Re: [PATCH 3/3] NFSv4.1: Detect and retry after OPEN and CLOSE/DOWNGRADE race

"Benjamin Coddington" <bcodding@xxxxxxxxxx> · Tue, 17 Oct 2017 13:52:01 -0400

On 17 Oct 2017, at 13:42, Trond Myklebust wrote:

> On Tue, 2017-10-17 at 13:33 -0400, Benjamin Coddington wrote:
>> On 17 Oct 2017, at 11:49, Trond Myklebust wrote:
>>
>>> On Tue, 2017-10-17 at 10:46 -0400, Benjamin Coddington wrote:
>>>> If the client issues two simultaneous OPEN calls, and the
>>>> response to
>>>> the
>>>> first OPEN call (sequence id 1) is delayed before updating the
>>>> nfs4_state,
>>>> then the client's nfs4_state can transition through a complete
>>>> lifecycle of
>>>> OPEN (state sequence id 2), and CLOSE (state sequence id
>>>> 3).  When
>>>> the
>>>> first OPEN is finally processed, the nfs4_state is incorrectly
>>>> transitioned
>>>> back to NFS_OPEN_STATE for the first OPEN (sequence id
>>>> 1).  Subsequent calls
>>>> to LOCK or CLOSE will receive NFS4ERR_BAD_STATEID, and trigger
>>>> state
>>>> recovery.
>>>>
>>>> Fix this by passing back the result of need_update_open_stateid()
>>>> to
>>>> the
>>>> open() path, with the result to try again if the OPEN's stateid
>>>> should not
>>>> be updated.
>>>>
>>>
>>> Why are we worried about the special case where the client actually
>>> finds the closed stateid in its cache?
>>
>> Because I am hitting that case very frequently in generic/089, and I
>> hate
>> how unnecessary state recovery slows everything down.  I'm also
>
> Why is it being hit. Is the client processing stuff out of order?

Yes.

>>> In the more general case of your race, the stateid might not be
>>> found
>>> at all because the CLOSE completes and is processed on the client
>>> before it can process the reply from the delayed OPEN. If so, we
>>> really
>>> have no way to detect that the file has actually been closed by the
>>> server until we see the NFS4ERR_BAD_STATEID.
>>
>> I mentioned this case in the cover letter.  It's possible that the
>> client
>> could retain a record of a closed stateid in order to retry an OPEN
>> in that
>
> That would require us to retain all stateids until there are no more
> pending OPEN calls.

--------------------

__How to complete this task__. Please list every clock time given in the email thread about the OPEN and CLOSE/DOWNGRADE race, in order of appearance and without time zone offsets.

--------------------

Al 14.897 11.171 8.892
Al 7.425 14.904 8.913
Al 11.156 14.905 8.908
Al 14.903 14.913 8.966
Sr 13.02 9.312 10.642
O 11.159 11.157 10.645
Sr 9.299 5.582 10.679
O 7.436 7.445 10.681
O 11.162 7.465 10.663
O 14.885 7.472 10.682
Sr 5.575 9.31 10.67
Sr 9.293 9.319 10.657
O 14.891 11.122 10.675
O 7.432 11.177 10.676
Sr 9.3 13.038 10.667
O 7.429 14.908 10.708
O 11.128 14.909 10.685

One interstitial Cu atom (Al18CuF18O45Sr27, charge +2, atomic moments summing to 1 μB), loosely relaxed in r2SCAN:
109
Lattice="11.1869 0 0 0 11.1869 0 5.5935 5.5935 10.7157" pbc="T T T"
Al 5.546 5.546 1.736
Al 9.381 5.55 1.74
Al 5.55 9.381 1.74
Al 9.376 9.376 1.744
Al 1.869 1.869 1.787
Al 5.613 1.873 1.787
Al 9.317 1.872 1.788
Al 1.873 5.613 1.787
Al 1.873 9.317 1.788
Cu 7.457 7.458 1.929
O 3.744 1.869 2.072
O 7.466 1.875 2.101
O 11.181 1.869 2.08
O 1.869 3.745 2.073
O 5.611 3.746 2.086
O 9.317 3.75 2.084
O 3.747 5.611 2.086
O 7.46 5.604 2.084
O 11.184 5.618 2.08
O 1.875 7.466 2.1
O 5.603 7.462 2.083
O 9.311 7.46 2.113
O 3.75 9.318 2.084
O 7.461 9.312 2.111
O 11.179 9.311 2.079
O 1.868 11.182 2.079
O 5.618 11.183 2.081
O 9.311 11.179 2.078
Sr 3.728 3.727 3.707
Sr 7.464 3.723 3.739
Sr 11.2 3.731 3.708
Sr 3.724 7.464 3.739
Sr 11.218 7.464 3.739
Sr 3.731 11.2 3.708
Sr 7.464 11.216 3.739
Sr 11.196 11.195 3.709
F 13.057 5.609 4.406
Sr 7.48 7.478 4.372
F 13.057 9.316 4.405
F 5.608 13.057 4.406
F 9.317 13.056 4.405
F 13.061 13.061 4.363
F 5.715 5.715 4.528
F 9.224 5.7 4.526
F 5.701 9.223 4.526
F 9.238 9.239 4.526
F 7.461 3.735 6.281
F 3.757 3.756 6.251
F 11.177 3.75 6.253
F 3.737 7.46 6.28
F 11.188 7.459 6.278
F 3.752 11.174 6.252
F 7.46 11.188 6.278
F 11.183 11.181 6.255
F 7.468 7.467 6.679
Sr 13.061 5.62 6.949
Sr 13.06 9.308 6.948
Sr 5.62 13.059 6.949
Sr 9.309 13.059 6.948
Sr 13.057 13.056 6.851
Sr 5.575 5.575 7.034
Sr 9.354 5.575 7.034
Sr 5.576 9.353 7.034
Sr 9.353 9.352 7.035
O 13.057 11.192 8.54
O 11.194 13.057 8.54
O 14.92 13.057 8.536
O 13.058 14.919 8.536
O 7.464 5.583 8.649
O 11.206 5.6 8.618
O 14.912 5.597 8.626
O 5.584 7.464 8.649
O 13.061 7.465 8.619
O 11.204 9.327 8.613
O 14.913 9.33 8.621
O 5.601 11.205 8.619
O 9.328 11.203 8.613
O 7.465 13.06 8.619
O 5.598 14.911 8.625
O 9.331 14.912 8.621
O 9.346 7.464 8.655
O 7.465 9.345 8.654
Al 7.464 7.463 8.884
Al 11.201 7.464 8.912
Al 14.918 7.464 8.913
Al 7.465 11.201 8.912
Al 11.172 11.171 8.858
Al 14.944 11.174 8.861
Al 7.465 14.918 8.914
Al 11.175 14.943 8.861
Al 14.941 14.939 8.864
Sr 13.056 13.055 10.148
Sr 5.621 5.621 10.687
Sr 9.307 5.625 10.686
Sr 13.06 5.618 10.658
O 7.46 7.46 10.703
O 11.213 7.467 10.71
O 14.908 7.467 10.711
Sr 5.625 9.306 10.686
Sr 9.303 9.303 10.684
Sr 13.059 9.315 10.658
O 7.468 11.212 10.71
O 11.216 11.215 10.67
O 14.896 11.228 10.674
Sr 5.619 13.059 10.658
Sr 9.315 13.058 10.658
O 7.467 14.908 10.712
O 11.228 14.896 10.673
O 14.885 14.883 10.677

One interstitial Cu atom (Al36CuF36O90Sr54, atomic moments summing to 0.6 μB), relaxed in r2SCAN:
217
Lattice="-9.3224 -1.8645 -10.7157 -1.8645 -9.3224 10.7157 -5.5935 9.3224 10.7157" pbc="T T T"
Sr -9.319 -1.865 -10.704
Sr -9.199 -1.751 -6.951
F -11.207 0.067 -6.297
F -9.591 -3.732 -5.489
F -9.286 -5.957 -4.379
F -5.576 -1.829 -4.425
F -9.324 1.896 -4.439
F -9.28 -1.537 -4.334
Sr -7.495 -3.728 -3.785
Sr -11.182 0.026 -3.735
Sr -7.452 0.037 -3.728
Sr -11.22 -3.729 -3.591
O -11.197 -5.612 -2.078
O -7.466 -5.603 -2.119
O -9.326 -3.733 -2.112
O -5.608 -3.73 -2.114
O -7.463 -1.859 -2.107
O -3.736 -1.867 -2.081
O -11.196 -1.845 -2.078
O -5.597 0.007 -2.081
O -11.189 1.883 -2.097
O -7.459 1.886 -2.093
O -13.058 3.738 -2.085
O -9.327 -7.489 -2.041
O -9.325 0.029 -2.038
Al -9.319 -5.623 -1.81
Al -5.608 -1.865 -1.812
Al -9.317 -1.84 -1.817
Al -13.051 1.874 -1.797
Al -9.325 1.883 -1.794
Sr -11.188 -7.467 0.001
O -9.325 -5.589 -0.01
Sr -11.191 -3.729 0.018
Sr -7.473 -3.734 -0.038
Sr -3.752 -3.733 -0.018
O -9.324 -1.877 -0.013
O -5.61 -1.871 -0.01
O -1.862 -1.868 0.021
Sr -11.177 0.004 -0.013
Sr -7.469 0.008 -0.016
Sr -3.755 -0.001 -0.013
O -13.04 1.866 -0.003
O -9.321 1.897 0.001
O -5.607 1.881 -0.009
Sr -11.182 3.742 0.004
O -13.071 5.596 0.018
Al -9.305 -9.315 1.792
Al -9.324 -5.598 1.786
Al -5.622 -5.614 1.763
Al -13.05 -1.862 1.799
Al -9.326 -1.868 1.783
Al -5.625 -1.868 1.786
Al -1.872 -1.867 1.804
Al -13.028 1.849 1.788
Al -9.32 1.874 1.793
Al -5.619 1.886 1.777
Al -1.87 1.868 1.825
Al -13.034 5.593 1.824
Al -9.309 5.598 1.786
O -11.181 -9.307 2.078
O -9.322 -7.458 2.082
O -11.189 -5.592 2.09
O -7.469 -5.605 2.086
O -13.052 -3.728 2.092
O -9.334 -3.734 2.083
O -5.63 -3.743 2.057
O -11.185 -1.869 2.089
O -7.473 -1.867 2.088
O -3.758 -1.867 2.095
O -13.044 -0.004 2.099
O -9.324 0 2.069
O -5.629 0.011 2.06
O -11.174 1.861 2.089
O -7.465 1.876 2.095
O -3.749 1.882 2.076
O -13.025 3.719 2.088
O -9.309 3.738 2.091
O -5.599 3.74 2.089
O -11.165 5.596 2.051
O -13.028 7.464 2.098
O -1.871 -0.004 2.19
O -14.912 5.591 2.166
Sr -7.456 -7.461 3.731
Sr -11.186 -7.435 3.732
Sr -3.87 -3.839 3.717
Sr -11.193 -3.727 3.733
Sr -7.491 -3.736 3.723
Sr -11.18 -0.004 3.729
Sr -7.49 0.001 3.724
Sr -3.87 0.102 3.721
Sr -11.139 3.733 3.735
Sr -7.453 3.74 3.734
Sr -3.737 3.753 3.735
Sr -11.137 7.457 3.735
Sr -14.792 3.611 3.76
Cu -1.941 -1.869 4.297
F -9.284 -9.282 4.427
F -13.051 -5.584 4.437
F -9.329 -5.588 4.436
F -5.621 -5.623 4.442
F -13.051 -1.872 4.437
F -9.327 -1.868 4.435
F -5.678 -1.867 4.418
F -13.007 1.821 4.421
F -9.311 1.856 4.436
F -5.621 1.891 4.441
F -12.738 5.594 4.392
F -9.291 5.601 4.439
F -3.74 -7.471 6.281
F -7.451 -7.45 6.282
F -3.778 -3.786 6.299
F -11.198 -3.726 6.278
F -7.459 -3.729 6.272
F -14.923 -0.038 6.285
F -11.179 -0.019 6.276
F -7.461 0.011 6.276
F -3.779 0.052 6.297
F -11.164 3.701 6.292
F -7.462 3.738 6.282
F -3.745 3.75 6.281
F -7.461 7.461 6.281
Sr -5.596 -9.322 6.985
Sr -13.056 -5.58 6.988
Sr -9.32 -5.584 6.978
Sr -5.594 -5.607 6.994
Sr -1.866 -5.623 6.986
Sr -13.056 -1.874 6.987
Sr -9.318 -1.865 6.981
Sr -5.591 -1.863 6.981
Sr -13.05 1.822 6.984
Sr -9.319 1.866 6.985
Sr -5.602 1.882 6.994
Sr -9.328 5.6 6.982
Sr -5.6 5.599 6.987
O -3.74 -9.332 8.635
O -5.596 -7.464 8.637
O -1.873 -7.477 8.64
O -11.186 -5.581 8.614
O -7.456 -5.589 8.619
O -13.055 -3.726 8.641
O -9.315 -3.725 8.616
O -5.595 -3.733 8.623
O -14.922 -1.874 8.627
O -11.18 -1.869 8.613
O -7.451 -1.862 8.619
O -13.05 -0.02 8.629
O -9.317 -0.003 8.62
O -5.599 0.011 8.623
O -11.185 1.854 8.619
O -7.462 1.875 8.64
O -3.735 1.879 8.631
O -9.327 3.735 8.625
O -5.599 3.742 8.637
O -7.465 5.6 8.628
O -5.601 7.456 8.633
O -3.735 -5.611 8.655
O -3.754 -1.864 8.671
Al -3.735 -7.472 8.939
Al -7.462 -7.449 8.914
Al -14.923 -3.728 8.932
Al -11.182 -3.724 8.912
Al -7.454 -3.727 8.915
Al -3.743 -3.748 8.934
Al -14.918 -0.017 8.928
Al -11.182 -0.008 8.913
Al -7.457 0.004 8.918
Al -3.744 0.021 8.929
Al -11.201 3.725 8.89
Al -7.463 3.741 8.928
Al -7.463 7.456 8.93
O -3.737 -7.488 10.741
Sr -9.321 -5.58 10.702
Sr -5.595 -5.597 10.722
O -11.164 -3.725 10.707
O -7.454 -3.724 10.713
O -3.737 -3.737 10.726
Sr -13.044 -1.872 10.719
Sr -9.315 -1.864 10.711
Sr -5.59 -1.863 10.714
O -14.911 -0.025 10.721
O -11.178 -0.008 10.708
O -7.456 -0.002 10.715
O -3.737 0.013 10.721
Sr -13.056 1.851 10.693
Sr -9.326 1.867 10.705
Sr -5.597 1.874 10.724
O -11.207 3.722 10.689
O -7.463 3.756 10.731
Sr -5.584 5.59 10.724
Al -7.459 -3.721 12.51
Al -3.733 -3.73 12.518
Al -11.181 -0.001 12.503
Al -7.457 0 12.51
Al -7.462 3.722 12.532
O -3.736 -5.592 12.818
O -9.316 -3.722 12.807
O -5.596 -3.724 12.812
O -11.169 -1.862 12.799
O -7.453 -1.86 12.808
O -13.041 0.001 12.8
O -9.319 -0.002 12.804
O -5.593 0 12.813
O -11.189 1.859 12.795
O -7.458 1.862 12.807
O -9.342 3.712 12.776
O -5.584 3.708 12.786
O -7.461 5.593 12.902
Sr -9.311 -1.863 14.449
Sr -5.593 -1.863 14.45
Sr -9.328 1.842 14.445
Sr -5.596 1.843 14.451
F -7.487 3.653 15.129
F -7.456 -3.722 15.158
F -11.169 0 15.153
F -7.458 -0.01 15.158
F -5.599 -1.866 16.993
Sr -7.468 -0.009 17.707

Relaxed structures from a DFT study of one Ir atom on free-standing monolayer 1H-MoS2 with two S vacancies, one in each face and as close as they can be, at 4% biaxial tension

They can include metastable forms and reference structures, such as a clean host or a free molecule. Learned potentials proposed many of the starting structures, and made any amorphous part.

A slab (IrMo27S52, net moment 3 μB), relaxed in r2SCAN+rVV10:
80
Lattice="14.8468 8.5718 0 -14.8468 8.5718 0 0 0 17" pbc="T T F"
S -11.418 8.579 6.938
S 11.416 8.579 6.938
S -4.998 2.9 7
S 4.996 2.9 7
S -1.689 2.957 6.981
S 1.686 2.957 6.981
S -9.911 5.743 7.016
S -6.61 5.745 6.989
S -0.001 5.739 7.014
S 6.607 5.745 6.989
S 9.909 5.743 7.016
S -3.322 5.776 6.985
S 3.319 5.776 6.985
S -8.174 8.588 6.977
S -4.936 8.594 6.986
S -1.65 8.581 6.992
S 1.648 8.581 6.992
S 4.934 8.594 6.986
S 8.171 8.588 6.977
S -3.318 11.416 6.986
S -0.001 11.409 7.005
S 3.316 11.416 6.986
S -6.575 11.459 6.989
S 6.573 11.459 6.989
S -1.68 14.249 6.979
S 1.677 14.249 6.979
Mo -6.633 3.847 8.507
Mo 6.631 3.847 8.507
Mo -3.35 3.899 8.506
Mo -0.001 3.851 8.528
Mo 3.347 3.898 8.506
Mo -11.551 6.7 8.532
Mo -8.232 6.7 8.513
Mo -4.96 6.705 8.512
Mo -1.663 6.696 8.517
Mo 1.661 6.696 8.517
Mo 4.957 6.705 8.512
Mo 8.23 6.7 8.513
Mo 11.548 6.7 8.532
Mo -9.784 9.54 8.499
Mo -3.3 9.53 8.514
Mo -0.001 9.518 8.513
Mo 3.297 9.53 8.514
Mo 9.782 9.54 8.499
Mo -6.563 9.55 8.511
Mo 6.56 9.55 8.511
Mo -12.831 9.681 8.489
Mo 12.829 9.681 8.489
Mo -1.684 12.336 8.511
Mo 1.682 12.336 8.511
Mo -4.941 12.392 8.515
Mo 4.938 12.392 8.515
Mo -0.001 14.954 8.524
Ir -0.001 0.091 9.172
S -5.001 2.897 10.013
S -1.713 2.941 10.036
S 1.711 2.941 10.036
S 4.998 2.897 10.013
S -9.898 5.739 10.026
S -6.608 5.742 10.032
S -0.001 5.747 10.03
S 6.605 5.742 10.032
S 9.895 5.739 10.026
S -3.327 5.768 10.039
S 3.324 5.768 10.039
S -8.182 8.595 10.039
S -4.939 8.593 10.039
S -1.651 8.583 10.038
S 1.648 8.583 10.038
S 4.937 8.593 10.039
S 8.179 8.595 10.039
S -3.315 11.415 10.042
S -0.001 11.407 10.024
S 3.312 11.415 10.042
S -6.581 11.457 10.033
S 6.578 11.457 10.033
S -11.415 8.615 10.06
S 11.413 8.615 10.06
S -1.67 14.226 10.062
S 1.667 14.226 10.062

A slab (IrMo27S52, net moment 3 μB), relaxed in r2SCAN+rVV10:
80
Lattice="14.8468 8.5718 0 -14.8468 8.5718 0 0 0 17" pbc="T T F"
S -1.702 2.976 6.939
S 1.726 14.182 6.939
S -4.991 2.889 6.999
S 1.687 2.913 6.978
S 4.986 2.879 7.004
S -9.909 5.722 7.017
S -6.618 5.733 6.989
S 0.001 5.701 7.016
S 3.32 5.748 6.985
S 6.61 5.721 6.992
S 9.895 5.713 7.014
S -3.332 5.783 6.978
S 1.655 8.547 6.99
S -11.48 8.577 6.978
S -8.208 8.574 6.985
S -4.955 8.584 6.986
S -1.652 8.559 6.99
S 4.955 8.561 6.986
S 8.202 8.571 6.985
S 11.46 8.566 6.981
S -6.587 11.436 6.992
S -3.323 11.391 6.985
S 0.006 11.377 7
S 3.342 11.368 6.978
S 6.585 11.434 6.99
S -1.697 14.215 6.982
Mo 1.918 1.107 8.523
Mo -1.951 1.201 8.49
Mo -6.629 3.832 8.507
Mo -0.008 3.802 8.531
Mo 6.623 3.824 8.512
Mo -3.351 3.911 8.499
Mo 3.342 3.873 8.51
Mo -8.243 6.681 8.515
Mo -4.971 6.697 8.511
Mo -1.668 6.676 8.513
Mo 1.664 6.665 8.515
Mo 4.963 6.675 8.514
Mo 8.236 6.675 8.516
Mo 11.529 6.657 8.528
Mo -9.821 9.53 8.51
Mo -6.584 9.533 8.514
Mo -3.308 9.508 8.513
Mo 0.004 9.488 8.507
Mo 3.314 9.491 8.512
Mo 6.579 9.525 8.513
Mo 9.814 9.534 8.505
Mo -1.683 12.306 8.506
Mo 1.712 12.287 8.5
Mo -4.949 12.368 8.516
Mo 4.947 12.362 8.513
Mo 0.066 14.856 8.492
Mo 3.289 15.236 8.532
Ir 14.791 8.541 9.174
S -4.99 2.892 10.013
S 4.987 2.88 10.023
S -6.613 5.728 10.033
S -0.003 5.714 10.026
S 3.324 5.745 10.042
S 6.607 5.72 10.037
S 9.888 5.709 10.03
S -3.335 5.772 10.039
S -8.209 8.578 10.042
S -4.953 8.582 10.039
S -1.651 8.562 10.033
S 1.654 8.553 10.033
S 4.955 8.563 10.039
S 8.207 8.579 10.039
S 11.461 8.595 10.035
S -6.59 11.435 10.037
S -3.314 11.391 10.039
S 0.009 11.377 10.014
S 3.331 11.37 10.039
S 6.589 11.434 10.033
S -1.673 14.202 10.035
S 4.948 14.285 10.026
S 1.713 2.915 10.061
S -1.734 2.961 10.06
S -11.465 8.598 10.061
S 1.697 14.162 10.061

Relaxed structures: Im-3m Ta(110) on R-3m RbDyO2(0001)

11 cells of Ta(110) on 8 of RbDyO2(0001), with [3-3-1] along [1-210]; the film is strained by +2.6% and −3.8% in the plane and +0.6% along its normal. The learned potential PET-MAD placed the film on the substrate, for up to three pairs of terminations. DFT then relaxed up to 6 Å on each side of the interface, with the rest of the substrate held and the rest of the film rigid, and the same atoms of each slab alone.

--------------------

__Output for this task__. 13:52:01, 13:42, 13:33, 11:49, 10:46